Halfway to the top, a man tapped me on the shoulder and offered me his umbrella for my children, Maddie and Alex, who were dripping wet. When we reached the top, I handed it back to him, and before I could even say thank you or ask his name, he disappeared into the church.
What touched Father Moran during his first experience of the tradition, he recalls, was seeing the number of groups of people taking part together. He recounts seeing multigenerational families, groups of ladies, doctors, seminarians and people coming after work in suits and scrubs. Many come at set times each year, he has learned.
A Personal Journey
As for how the steps are prayed, each person's experience was different. Some people held rosaries, others grasped prayer books. Many simply moved forward, heads bowed in prayer. Alex said a Hail Mary on every step and an Our Father on the landings—the only two prayers he really knew at the time—because that is how my dad was taught to do it growing up.
There is also no correct starting point. Most people begin just down the hill from the church on St. Gregory Street in the heart of Mt. Adams. But others begin all the way at the bottom of the hill near Columbia Parkway, a more formidable hike to the top.

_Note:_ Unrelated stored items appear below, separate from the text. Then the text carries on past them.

Estimates, from a fitted model

Columns: ML-estimated thermal conductivity λ [W/(cm K)]; ML-estimated formation enthalpy per atom [eV/atom]; ML-estimated maximum zone-centre phonon frequency [cm⁻¹]; ML-estimated bulk modulus K [GPa]
Y2Si1.98Ge0.02O7, 0.053 -3.58 1054 154
Zr0.26Hf0.74C0.87, 0.34 -1.09 618 228
Br8Cs2Mn2Zn, 0.0050 -1.51 237 12.7
SiSnN2, 0.12 -0.61 946 122
Ta2ZnS6, 0.035 -1.02 417 43.1
Ca5MgS6, 0.065 -2.35 314 64
Na2Ag8Se5, 0.0030 -0.37 199 45.4
F2O5SrTeW, 0.010 -2.43 964 46.4
Mn4Sb8Ti6Tm15, 0.018 -0.72 242 76
Y0.99Nd0.01VO4, 0.09 -3.20 888 132
GaOS2Sb, 0.018 -0.97 689 29.1
Eu2Er2Lu2Si6O21, 0.041 -3.51 1061 148
Ga0.1TePb0.9, 0.012 -0.36 53.8 38.9
Ca4ErFe3O10, 0.038 -2.76 712 141
KRhSb, 0.15 -0.47 254 28.1
R-3m CsPrSe2, 0.016 -1.99 166 35.6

The ML-estimated energy gap of Sr2Ru0.8Lu0.2O4 is close to 0.86 eV. The ML-estimated refractive index of C2 P2Cl is close to 2.39. The ML-estimated melting point of Ni(PF6)F is close to 725 K. The ML-estimated θ_D of Mn0.8Ni0.2 is close to 370 K. The ML-estimated static dielectric constant of RbMn4B3O10 is close to 9. The ML-estimated energy gap of Sn0.75Hf0.25Se2 is close to 0.52 eV. The ML-estimated heat conductivity of Cd3Ge2S6 is close to 4.49 W/(m K). The ML-estimated energy gap of ScTlTe1.99S0.01 is close to 0.60 eV.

melt-quenched amorphous HfSiYBOx (Hf:Si:Y:B = 36:33:25:6)
functional: ML-r²SCAN+rVV10
remark: a learned potential made the glass
per-atom formation energy: -3.45 eV atom⁻¹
Estimates, from a fitted model

# ML-estimated longitudinal sound velocity [km/s]; ML-estimated atomic volume Ω [Å³ per atom]; ML-estimated linear thermal expansion coefficient [10⁻⁶/K]; ML-estimated incompressibility [GPa]; ML-estimated enthalpy of formation ΔH_f [eV/atom]
Mo₀.₅W₀.₅O₃ | 5.4 13.8 10 71 -2.1
AlBCr₂ | 7.8 10.9 10 176 -0.30
Mg₀.₄Be₁.₆Si₀.₇₉Sn₀.₂Sb₀.₀₁ | 8.4 14.1 9 85 -0.07
CGe₂S | 4.44 18.2 11 39.4 0.01
Na₈Zn₁₆.₁₂Cu₁.₈₈Sb₂₈ | 3.47 26 18 42.2 -0.21
ErSnTe₃ | 2.84 32 14 32.6 -0.9
Fe₀.₃Cr₀.₇ | 6.3 11.8 11 198 0.05
molybdenum monosulfide (MoS) | 5.6 16.2 10 125 -0.69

- cubic gallium antimonide (110) grown on rhombohedral zinc carbonate (10-14): ML-r²SCAN+rVV10 shortest distance across the interface 2.0 angstrom
- PdTe (R3m, #160): ML-r²SCAN+rVV10 dE_g/dP -25 meV/GPa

Estimates, from a fitted model

# ML-estimated band gap [eV]; ML-estimated enthalpy of formation [eV/atom]; ML-estimated thermal conductivity κ [W/m·K]
ZnIn₂Se₃.₈S₀.₂ | 1.89, -0.72, 2.45
Sr0.05Na0.95Cl | 8.17, -2.16, 4.09
NaSnAsSe4 | 1.69, -0.52, 0.75
KSi₃P₃ | 2.02, -0.44, 6.0
NaEu₂TaO₆ | 3.40, -3.24, 3.56
HfPI | 1.13, -1.18, 3.29
CdBi₀.₉₈Sb₀.₀₂BrO₂ | 2.83, -1.25, 1.08
La₃PrRu₂S₁₀ | 0.77, -1.73, 1.12
Ge₆F₁₀O₇ | 5.79, -2.35, 6.1
Eu₄Ti(SeO)₄ | 0.85, -2.66, 1.65
FeGe₄P₄ | 0.94, -0.22, 5.0
K0.1Li0.9SrH3 (space group Pm-3m) | 3.90, -0.56, 3.66
In₀.₁₉Al₀.₈₁P | 2.41, -0.70, 17.1
CuBiSCl₁.₈₈I₀.₁₂ | 1.24, -0.69, 0.74
CsAl5Pb2WO13 | 4.15, -2.70, 1.84
Sr₄Co₆WO₁₆ | 1.30, -2.06, 3.14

Estimates, from a fitted model

For each compound: ML-estimated band-gap energy [eV]; ML-estimated enthalpy of formation [eV/atom]
TlGd0.99Pr0.01Te2: 1.01, -1.16
SbAsPt: 0.27, -0.60
BeTe0.79Se0.21: 2.85, -0.57
Cs4Ag6P5: 1.45, -0.30
CuIn0.8Ga0.2S2: 1.60, -0.64
Rb2AuAsS4: 2.01, -0.70
K0.08Ag3.92SeO: 0.76, -0.22
HfS1.87Te0.13: 1.32, -1.71
Al2Te2Se: 2.33, -0.81
NiIn2Te4: 0.61, -0.33
Ag3NbS4: 2.44, -0.52
Rb5La3Ag14S14: 1.97, -0.93
RbAgCl2: 4.09, -1.44
SnH5CI1.8Cl1.2N2: 2.06, -0.36
Ba3Zn6In3As2P7: 0.77, -0.62
Ca3.21Ho0.79P3: 1.40, -1.41
Ta0.69Ba0.31Ru3S4 (#223): 0.56, -0.75
Ba3GeSb2Se8: 1.11, -1.17
Cs2WO0.64Cl5.36: 1.23, -1.77
BaP2V2O11: 2.46, -2.65
Sn0.9Ge0.1Sb2Te4 (#166): 0.35, -0.21
Gd0.11Sm0.89ScO3: 5.60, -3.91
CaCeSi2O6F0.3Br0.7: 3.73, -3.39
ZnFe0.89Mn0.11O2: 2.55, -1.67
Sr2Zn4Si3P8: 1.66, -0.59
Ba7Ti3Mo2O17: 1.28, -3.10
La7HoS12: 2.38, -2.45
Pb3FeO4Cl (#62): 2.04, -1.35
KSbSe6Te2: 1.35, -0.31
Al0.13Ga0.87Sb: 0.87, -0.23
SnScZnS3: 1.48, -1.27
Br0.06Cl0.94: 3.07, -0.14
Values estimated by a neural network (not calculations).

When a P-site vacancy in Mg2SnSiP4 (I-4, #82) is calculated with ML-DD-RSH-CAM (remark: further charges may be stable), the transition level above valence band (+1/0) is 1.3 eV.

When S on F's site in Al2GeO4F2 (Pnma) is calculated with ML-HSE06 (remark: further charges may be stable), the transition level above valence band (+1/0) is 2.4 eV.

When a N atom occupying an O lattice site in La15GdO24 (C2, #5) is calculated with ML-HSE06 (remark: further charges may be stable), the transition level above valence band (+1/0) is 1.5 eV.

When a Tl-on-La antisite defect in TlLaW2O8 (C2/c, #15) is calculated with ML-r2SCAN with HSE06 band edges (remark: further charges may be stable), the transition level above valence band (+1/0) is 1.0 eV.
ML estimates for known or invented materials (not simulated directly).

Q: What does ML-r2SCAN+rVV10 give for Zr4SnSe8 (space group P-4m2)?
A: The interband imaginary permittivity ε″ at 3 eV is 8.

That's what youth ministers Wayne and Marianne Topp did, along with members of their youth group from Our Lady of Victory on the city's West Side.
The group, which included three other adults, gathered at midnight on Holy Thursday at the base of Mt. Adams and spent about two hours making their way up the hill and into the church.

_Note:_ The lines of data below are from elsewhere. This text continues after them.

Learned estimates of DFT results for possibly hypothetical materials (not calculations)

1. Pb(111)/Sr-terminated SrVO3(001): ML-r2SCAN+rVV10 (remark: this method failed a lab check) ideal work of separation (W_sep) 0.6 J/m2
2. In(101)/NiSi2(110): ML-r2SCAN+rVV10 (remark: this method failed a lab check) ideal work of separation (W_sep) 1.4 J/m2
3. Mg(0001) on La-ended La2SiO5(010) (X1 oxyorthosilicate structure): ML-r2SCAN+rVV10 (remark: this method failed a lab check) ideal work of separation (W_sep) 0.8 J/m2
4. Zn(0001)/O-terminated PdCoO2(0001): ML-r2SCAN+rVV10 (remark: this method failed a lab check) ideal work of separation (W_sep) 2.4 J/m2
5. NiAl(110) on LiF(001) (rock salt structure): ML-r2SCAN+rVV10 (remark: this method failed a lab check) ideal work of separation (W_sep) 0.3 J/m2
6. Re(0001)/polar orthorhombic hafnia-structured HfO2(210): ML-r2SCAN+rVV10 (remark: this method failed a lab check) ideal work of separation (W_sep) 1.6 J/m2
7. Cr(110)/IrSi(011): ML-r2SCAN+rVV10 (remark: this method failed a lab check) ideal work of separation (W_sep) 4.1 J/m2
8. Ag(001)/GaN(10−10): ML-r2SCAN+rVV10 (remark: this method failed a lab check) ideal work of separation (W_sep) 1.4 J/m2
9. RuAl(110)/CeO2(110): ML-r2SCAN+rVV10 (remark: this method failed a lab check) ideal work of separation (W_sep) 1.8 J/m2
10. Al(111) on MgCO3(10−14) (calcite structure): ML-r2SCAN+rVV10 (remark: this method failed a lab check) ideal work of separation (W_sep) 0.3 J/m2
11. Pb(001)/OsO2(110): ML-r2SCAN+rVV10 (remark: this method failed a lab check) ideal work of separation (W_sep) 1.5 J/m2
12. Ir(001)/GaPO4(01−12): ML-r2SCAN+rVV10 (remark: this method failed a lab check) ideal work of separation (W_sep) 1.3 J/m2
13. Sn(100)/Pt2Si(100): ML-r2SCAN+rVV10 (remark: this method failed a lab check) ideal work of separation (W_sep) 2.0 J/m2
14. Pd(111) on YTaO4(010) (M′-fergusonite structure): ML-r2SCAN+rVV10 (remark: this method failed a lab check) ideal work of separation (W_sep) 0.8 J/m2
15. Pd(111) on GaN(10−10) (wurtzite structure): ML-r2SCAN+rVV10 (remark: this method failed a lab check) ideal work of separation (W_sep) 2.4 J/m2
16. Ta(110)/Nb-terminated NbB2(0001): ML-r2SCAN+rVV10 (remark: this method failed a lab check) ideal work of separation (W_sep) 5.5 J/m2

Topp says that for him, taking part in the tradition meant "giving the kids an experience of the Catholic faith that many of them had never seen before.
"On top of that, Praying the Steps signifies for me Christ's journey toward Calvary. And in a very powerful way, through the tiredness and prayers, I feel spiritually connected to him."

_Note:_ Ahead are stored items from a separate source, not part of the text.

Estimates, from a fitted model

ML-estimated thermal conductivity [W/m·K]
Gd<sub>3</sub>Al<sub>5</sub>Se<sub>12</sub> | 1.19
LiCaBeH5 | 4.26
Ta2HgS6 | 3.11
CsBaH<sub>3</sub> [Pm-3m, No. 221] | 1.95
KCaF3 | 4.44
Al<sub>2</sub>Sb<sub>6</sub>Se<sub>5</sub> | 1.01
Gd<sub>2</sub>CdS<sub>4</sub> | 2.36
Co<sub>2</sub>Sn<sub>0.02</sub>Ga<sub>0.98</sub> | 16.6
Ce2.4Tl0.6InO0.87 | 4.38
NaCeTe<sub>2</sub> [R-3m, No. 166] | 1.24
Ni<sub>3</sub>Ga<sub>2</sub>Si<sub>3</sub>O<sub>12</sub> | 4.95
NdOAsSe<sub>2</sub> | 1.45
Lu<sub>3</sub>Al<sub>5</sub>Au<sub>6</sub>O<sub>21</sub> | 4.26
NiIr<sub>2</sub>Se<sub>4</sub> | 1.96
NiGeTe<sub>3</sub> [R-3, No. 148] | 1.83
Cu<sub>3</sub>S<sub>4</sub>F | 3.05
## Sc₁₀Al₅Ga₁₂Ag₅Cl₈ (#115)
ML-r2SCAN results
formation energy: -0.93 eV/atom

## crystalline PdZrC2 on amorphous HfO2
ML-r2SCAN results
remark: a learned potential made the glass
unrelaxed work of separation: 1.95 J/m²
Crystal & Symmetry & Theory & Result \\
\hline
Rh-Ag-Zn compound Rh$_2$AgZn$_3$ & No. 123 & ML-r2SCAN meta-GGA & resistivity times mean free path along worst axis 20.1 ×10⁻¹⁶ Ω m² \\
Cu$_6$Sb$_2$AsAu$_3$ & No. 129 & ML-r2SCAN meta-GGA & reflectance (650 nm) 60.0 % \\
MoI$_3$ (molybdenum iodide) & No. 163 & ML-HSE06 hybrid DFT & electronic polarisability 21.7 Å³ per formula unit \\
W-Al compound W$_3$Al$_4$ & No. 139 & ML-r2SCAN meta-GGA & net magnetic moment 0.000 μB per atom \\
Ba-Mg-Cu compound BaMg$_4$Cu$_2$ & No. 148 & ML-r2SCAN meta-GGA & sunlight absorbed by an opaque piece 27.3 % \\
CoPd$_2$SeO$_3$ & No. 61 & ML-r2SCAN meta-GGA & density 7.14 g/cm³ \\
Sc-Ni-Pt compound Sc$_5$Ni$_4$Pt & No. 20 & ML-r2SCAN meta-GGA & spin polarisation at Fermi level 2 % \\
TaCrGa6Au3 & Cm & ML-r2SCAN meta-GGA & interband ε2 (2 eV) 28.9 \\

Nor is there any set way to end the journey. At the top of the steps, some participants stop to take in the view overlooking the city, the Ohio River and the banks of nearby Northern Kentucky on the other side. Others stop at a replica of the wooden crucifix that originally greeted those who climbed the hill to the church. The original, which was damaged by vandals in the 1930s, was repaired and now is kept inside the church.
And many make their way into the church, to pray the Stations of the Cross or simply sit quietly in the pews. At 2:00 and 7:30 p.m., the Good Friday Liturgy of the Passion/Veneration of the Cross is celebrated. The one thing the parish does not do on Good Friday, however, is sell things.
"We want it to be a prayerful day," says Father Moran. The parish does have plenty of items to give away, though, such as rosaries, prayer books and Bibles, thanks to donations from vendors.
Prior to the 1970 closing of Holy Cross Parish, Catholics would continue on to that church's grotto, which was dedicated to Our Lady of Lourdes, and there receive a vial of holy water (a tradition Father Moran hopes to revive) as the final stop on their Good Friday pilgrimage. A former Holy Cross member donated the statue of Our Lady of Lourdes to Holy Cross-Immaculata Parish, where the original shrine has been reconstructed.
A Continuing Tradition
Father Moran says he thinks the draw of the tradition is that it keeps people connected with the faith. The parish "has always been a landmark of the faith," he says. While Cincinnati may be known as the Queen City of the West (a historical title), the church stands as a representation of Mary as queen of the city, as Archbishop Purcell intended.
Father Moran hopes the example of the tradition challenges other parishes to ask what they have to offer for the local community. Citing declining numbers in other areas of the faith, such as dwindling Mass attendance and the number of parishes closing, he notes that this long-standing tradition continues to thrive.
"The numbers aren't going down," he says. "The tradition continues."